0

I'm trying to filter columns of DataFrame with a unicode regex. I need the code to be compatible with both python2 and python3.

df.filter(regex=u'证券代码')

The code throws error in python2

  File "D:\Applications\Anaconda2\lib\site-packages\pandas\core\generic.py", line 2469, in filter
    axis=axis_name)
  File "D:\Applications\Anaconda2\lib\site-packages\pandas\core\generic.py", line 1838, in select
    np.asarray([bool(crit(label)) for label in axis_values])]
  File "D:\Applications\Anaconda2\lib\site-packages\pandas\core\generic.py", line 2468, in <lambda>
    return self.select(lambda x: matcher.search(str(x)) is not None,
UnicodeEncodeError: 'ascii' codec can't encode characters in position 0-3: ordinal not in range(128)

So, I write a unit test:

class StrTest(unittest.TestCase):
    def test_str(self):
        str(u'证券代码')

It reports same error.

Any idea about this error? How do I filter DataFrame with a unicode regex?

user1633272
  • 2,007
  • 5
  • 25
  • 48
  • This question is related to your problem: https://stackoverflow.com/questions/9942594/unicodeencodeerror-ascii-codec-cant-encode-character-u-xa0-in-position-20 – Craig Apr 16 '17 at 13:43
  • This open bug report for pandas looks like it describes your problem: https://github.com/pandas-dev/pandas/issues/13101 – Craig Apr 16 '17 at 13:53
  • Seem that I could use sys.setdefaultencoding("utf-8") to resolve the problem.
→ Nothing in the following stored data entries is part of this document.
LiHCO$_{2}$·H$_{2}$O in Amm2, No. 38 by vdW-DF3-opt2 => energy of formation -1.27 eV/atom
Tl$_{2}$Y in P6/mmm, No. 191 by r2SCAN => energy of formation -0.23 eV/atom
AuAgS in Pbcm, No. 57 by r2SCAN+rVV10 => energy of formation -0.08 eV/atom
SmOI in P4/nmm by r2SCAN+rVV10 => energy of formation -3.03 eV/atom
ZrTe$_{2}$ in P6$_{3}$mc, No. 186 by r2SCAN+D4 => energy of formation -1.06 eV/atom; vs measured: ZrTe2 (P-3m1): formation enthalpy = -294.1 kJ/mol, or -1.016 eV/atom (powder, 298.15 K, fluorine combustion calorimetry)
RbIBr2 in R-3m by r2SCAN+rVV10 => energy of formation -1.05 eV/atom
Ba2PtH6 in Fm-3m by r2SCAN => energy of formation -0.56 eV/atom
AgAlP2S6 in C2 by rev-vdW-DF2 => energy of formation -0.47 eV/atom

DFT results

compound & space group & case & functional & remark & result \\
\hline
Li2HgSiS3Se & Cm & - & DFT (LDA) & - & atomic volume 20 Å3/atom \\
ordered Ti2Te2.5S0.5 & C2/m & at the lattice parameters of Zr4Te5S & DFT (PBEsol) & - & DOS within ~0.2 eV of EF 0.533 states/eV per atom \\
La2MnZnAs2S2 & P-4m2 & ε_biax = -0.5% in the (100) plane & DFT (PBEsol) & - & calculated band gap 0.0 eV \\
C4H9Cl2F3O3PTeSb & P2_1/c & - & SevenNet-l3i5+D3(BJ) (machine-learned potential) & - & minimum optical phonon frequency ω_min at the Γ point (imaginary modes negative) 18.50 cm^-1 \\
Mg6NAsBi2 & Fm-3m & - & hybrid DFT (HSE06) & - & calculated band gap 0.8 eV \\
ordered MgS0.6Se0.4 & Cm & - & SevenNet-0 (machine-learned potential) & without LO-TO splitting & top zone-centre optical mode 323 cm^-1 \\
Ta-Nb compound Ta4Nb5 & I4/mmm & - & SCAN & - & calculated band gap 0.0 eV \\
lanthanum nickel tin oxide (La2NiSnO6) & P4/mmm & at 6 GPa & DFT (PBEsol) & - & DOS within ~0.2 eV of EF 0.159 states/eV per atom; spin polarization P close to the Fermi level 11.92 %; largest on-site spin moment 0.414 Bohr magnetons \\
ordered In0.875Ga0.125Se0.5S0.5 & P3m1 & - & r2SCAN+D3(BJ) & - & electron effective mass 0.19 mₑ \\
C8H4As2 & P2_1/c & at 4 GPa & r2SCAN+D4 & - & electron effective mass 0.57 mₑ \\
Pb3Hg2S4Te & R3m & at 4 GPa & DFT (PBEsol) & - & atomic volume 23 Å3/atom \\
ordered Mg0.5Zn0.5Se & R3m & ε_biax = +2.4% in the (10-10) plane & DFT (PBEsol) & - & atomic volume 25 Å3/atom \\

{"compound": "amorphous HfO2 with 6.7 OH per nm²", "system": "reaction [C4H9O3P]H* + Hf(MeCp)2Me(OMe) → [C4H9O3P]Hf(MeCp)2(OMe)* + CH4 (Hf(MeCp)2Me(OMe) = methoxo(methyl)bis(methylcyclopentadienyl)hafnium) at a full inhibitor layer of butylphosphonic acid (bound by BuPO3H2 + OH* → PC4H10O3* + H2O; 3.3 per nm²), less one molecule per cell,, 1.19 nm² cell, gas at 10 Pa", "method": "transition-state theory on rev-vdW-DF2//r2SCAN+rVV10", "remark": "not checked against measurements; an unconfirmed saddle; one patch of a glass that a learned potential made; with estimated vibrations", "log10 of net reaction events per site per second at 150 °C, disregarding competing reactions": -2.3, "log10 of net reaction events per site per second at 250 °C, disregarding competing reactions": -2.1, "log10 of net reaction events per site per second at 350 °C, disregarding competing reactions": -2.0}
{"compound": "gaseous NF2Br⁺", "system": "doublet, cation of: bromodifluoroamine", "method": "ωB97X-D3(BJ)", "harmonic frequency ω_1 (of 6 modes, lowest first) [1/cm]": 325, "harmonic frequency ω_2 (of 6 modes, lowest first) [1/cm]": 350, "harmonic frequency ω_3 (of 6 modes, lowest first) [1/cm]": 459, "harmonic frequency ω_4 (of 6 modes, lowest first) [1/cm]": 680, "harmonic frequency ω_5 (of 6 modes, lowest first) [1/cm]": 1186, "harmonic frequency ω_6 (of 6 modes, lowest first) [1/cm]": 1218}
{"compound": "beta-silicon nitride", "space_group": "P6_3/m, No. 176", "system": "C_Si–O_N complex, charge +1, on the N site with 3 Si at 1.73 Å, atom: C with 3 N at 1.38 to 1.40 Å, part of the defect", "method": "r2SCAN ΔSCF", "remark": "such values missed their lab check", "initial-state component of the C 1s XPS chemical shift, referenced to carbon substituting for silicon in the 0 charge state [eV]": 0.15}
{"compound": "amorphous InGaZnO4 with 6.9 OH per nm²", "system": "bis(ethylcyclopentadienyl)ruthenium adsorbed on a full inhibitor layer of butanethiol (bound by BuSH + OH* → C4H9S* + H2O; 5.2 per nm²), less one molecule per cell,, 1.16 nm² cell", "method": "transition-state theory on optB88-vdW//r2SCAN+rVV10", "remark": "not checked against measurements; one patch of a glass that a learned potential made; the slab has a lower form; with estimated vibrations", "Arrhenius activation energy of molecular desorption at 250 °C [eV]": 0.87, "log10[k_des,mol (s⁻¹)] at 150 °C": 7.8, "log10[k_des,mol (s⁻¹)] at 250 °C": 9.9, "log10[k_des,mol (s⁻¹)] at 350 °C": 11.2}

First-principles data

crystal & space group & case & method & remark & magnetic moment [μB per atom] \\
\hline
NiSn₂F₆ & #147 & - & rVV10 & - & 0.22 \\
BiIr₂O₆ & #162 & - & hybrid DFT (HSE06) & not the ground state & 0.33 \\
MnTa2F12 & P-1 & sheet, 2 layers & r²SCAN+rVV10 & - & 0.33 \\
Fe2AgAl3 & P4/mmm & (110) surface, 8.1 Å film & hybrid DFT (HSE06) & - & 0.80 \\
SmSeO₃Cl & #62 & - & HLE17 & - & 0.83 \\
(112̄0)-oriented GaNiTlF₆ surface & #149 & thickness t = 7.8 Å & hybrid DFT (HSE06) & - & 0.22 \\
Mn3Fe & I4/mmm & (100) surface, 5.2 Å film & DFT-PBEsol & doubtful & 0.69 \\
Mn3Au4 & I4/mmm & - & AM05 & not the ground state & 1.61 \\
VIrAl2 & Fm-3m & - & r²SCAN-L & - & 0.68 \\
NdAgSn & P63mc & - & DFT-PBEsol & - & 1.08 \\
(101)-oriented Au₃TiMg₂ surface & #123 & thickness t = 6.0 Å & optB86b-vdW+SOC & - & 0.16 \\
Pt₂MnO₆ & #162 & - & rev-vdW-DF2 & - & 0.33 \\
(110)-oriented PdCo₂Sc₃ surface & #123 & thickness t = 4.4 Å & BEEF-vdW & - & 0.03 \\
Ni₂Co₃Ir & #156 & - & PBEsol+SOC & - & 1.09 \\
Sc₃Se & - & film, in (001) orientation,, thickness of about 8 Å, with substitution of the outermost Sc by Er & DFT-PBEsol & - & 0.57 \\
CoNiCu4 & Cm & - & hybrid DFT (HSE06) & - & 0.48 \\
(001)-oriented AuCo₈ surface & #139 & thickness t = 3.5 Å & HISS & doubtful: the cells may be in different spin or electronic states, so their differences needn't come from the stated change & 1.83 \\
Co₂V₂O₇ (cobalt pyrovanadate) & #12 & (110) surface, thickness t = 9.8 Å & r²SCAN+rVV10 & - & 0.55 \\
CoO8Cl2 & R-3 & - & mBEEF & - & 0.27 \\
(001)-oriented Ni₅Pt₂Co₂ surface & #12 & thickness t = 10.8 Å & DFT-PBEsol & - & 0.89 \\
Mn₂PuSi₂ & #139 & - & OFR2 & - & 1.66 \\
GdHg & Pm-3m & (110) surface, 7.8 Å film & hybrid DFT (HSE06) & - & 3.94 \\
CrSCl (chromium sulfide chloride) & #59 & two-dimensional crystal, number of layers: 1 & HLE17 & - & 1.00 \\
Sc2TaCo3 & P4/mmm & - & optPBE-vdW & - & 0.26 \\
Hf2IrSi2 & - & (100) film, about 8 Å thick (on the ordered crystal's own axes), with Co for the outermost Ir & DFT (r2SCAN) & - & 0.09 \\
(110)-oriented Mn₃P surface & #82 & thickness t = 12.4 Å & DFT (r2SCAN) & - & 2.46 \\
HgTi & - & film, in (101) orientation,, roughly 14 angstroms thick & WC & - & 0.45 \\
PtMn₃S₈ & #166 & - & hybrid DFT (HSE06) & - & 0.75 \\
MnNi2Ga3 & P4/mmm & - & hybrid DFT (HSE06) & - & 0.57 \\
(101)-oriented Al₂Co₃Mn surface & #123 & thickness t = 5.4 Å & hybrid DFT (HSE06) & - & 1.37 \\
Y2Co3Ge & P63/mmc & (10-10) surface, 9.0 Å film & HSE12s & - & 0.75 \\
AlIrFeNb & #216 & - & r²SCAN+rVV10 & - & 0.25 \\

Simulation summary

Crystal	Space group	Case	Method	Remark	Energy of substitution [eV]
tetragonal AgInSe₂	-	point defect As_{In}, 1-in-8 replacement	MACE-MPA-0 (machine-learned potential)	-	1.83
MgCu₂SiSe₄	Pmn2₁	point defect Au_{Cu}, 1-in-8 replacement	PET-OMat-S (machine-learned potential)	-	0.54
ZrS₃	P2₁/m	point defect Zn_{S} (site 2 of 3), 1-in-36 replacement	rVV10	doubtful: the k-mesh, or the interpolation on it, may be too coarse	0.56
4H-ZnS	P6₃mc	point defect I_{S} (site 2 of 2), 1-in-16 replacement	DFT-PBEsol	doubtful: the cell, or its vacuum, may be too small for this result	2.53
Sm2Ru2O7	Fd-3m	N substituting for O (next to 4 Sm), 1 in 28	SevenNet-0 (machine-learned potential)	-	4.53
delta-WN	P-6m2	Cd substituting for W, 1 in 18	r²SCAN-L	doubtful: it includes the strain energy of another functional's geometry	0.36
PdAgZn₂	Fm-3m	point defect Cu_{Pd}, 1-in-8 replacement	DFT-PBEsol	-	1.01
InAlO₃	R3	point defect Sn_{Al} (site 2 of 2), 1-in-8 replacement	BEEF-vdW	doubtful: the cell isn't fully relaxed	4.83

But it says to avoid this - http://stackoverflow.com/questions/3828723/why-should-we-not-use-sys-setdefaultencodingutf-8-in-a-py-script – user1633272 Apr 16 '17 at 13:55
  • I tried to set environment PYTHONIOENCODING=UTF-8, but doesn't work. – user1633272 Apr 16 '17 at 14:00
  • I can't reproduce. I'm using Pandas 19.2 and Python 3.6 and both the `filter()` and the `str()` commands work fine. What versions are you using? – Craig Apr 16 '17 at 14:03
  • It happens on Windows, didn't try Linux or Mac. – user1633272 Apr 16 '17 at 14:04
  • I'm on Windows 10. – Craig Apr 16 '17 at 14:05
  • I'm on Windows 10 too, neither cmd nor pycharm work – user1633272 Apr 16 '17 at 14:08
  • The following code works fine for me. Do you get the same error with this? `import pandas as pd; df = pd.DataFrame( {'ascii':range(10), u'证券代码':range(10,20)}); print(df.filter(regex=u'证券代码'))` – Craig Apr 16 '17 at 14:15
  • Yes, still same error. – user1633272 Apr 16 '17 at 14:17

1 Answers1

1

I can only reproduce this problem in Python 2.7. For a Python 2.7 environment, there are several work-arounds:

This is the dataframe that I'm using

# -*- coding: utf-8 -*-
import pandas as pd 

df = pd.DataFrame( {'ascii':range(10), u'证券代码':range(10,20)}); 

1) Slice Notation

Use a regex to directly filter the list of column names and then use standard indexing to select those columns:

import re
matches = [c for c in df.columns if re.search(u'证券代码',c)]
print(df[matches])

Another option for getting the column matches is to use the Python filter function like:

colpattern = re.compile(u'证券代码')
matches = list(filter(colpattern.search, df.columns))

2) DataFrame.select()

You specify a matching function to the .select(). This allows you to specify a regex or any other code to match the column names.

import re
print(df.select(lambda c: re.search(u'证券代码',c), axis=1))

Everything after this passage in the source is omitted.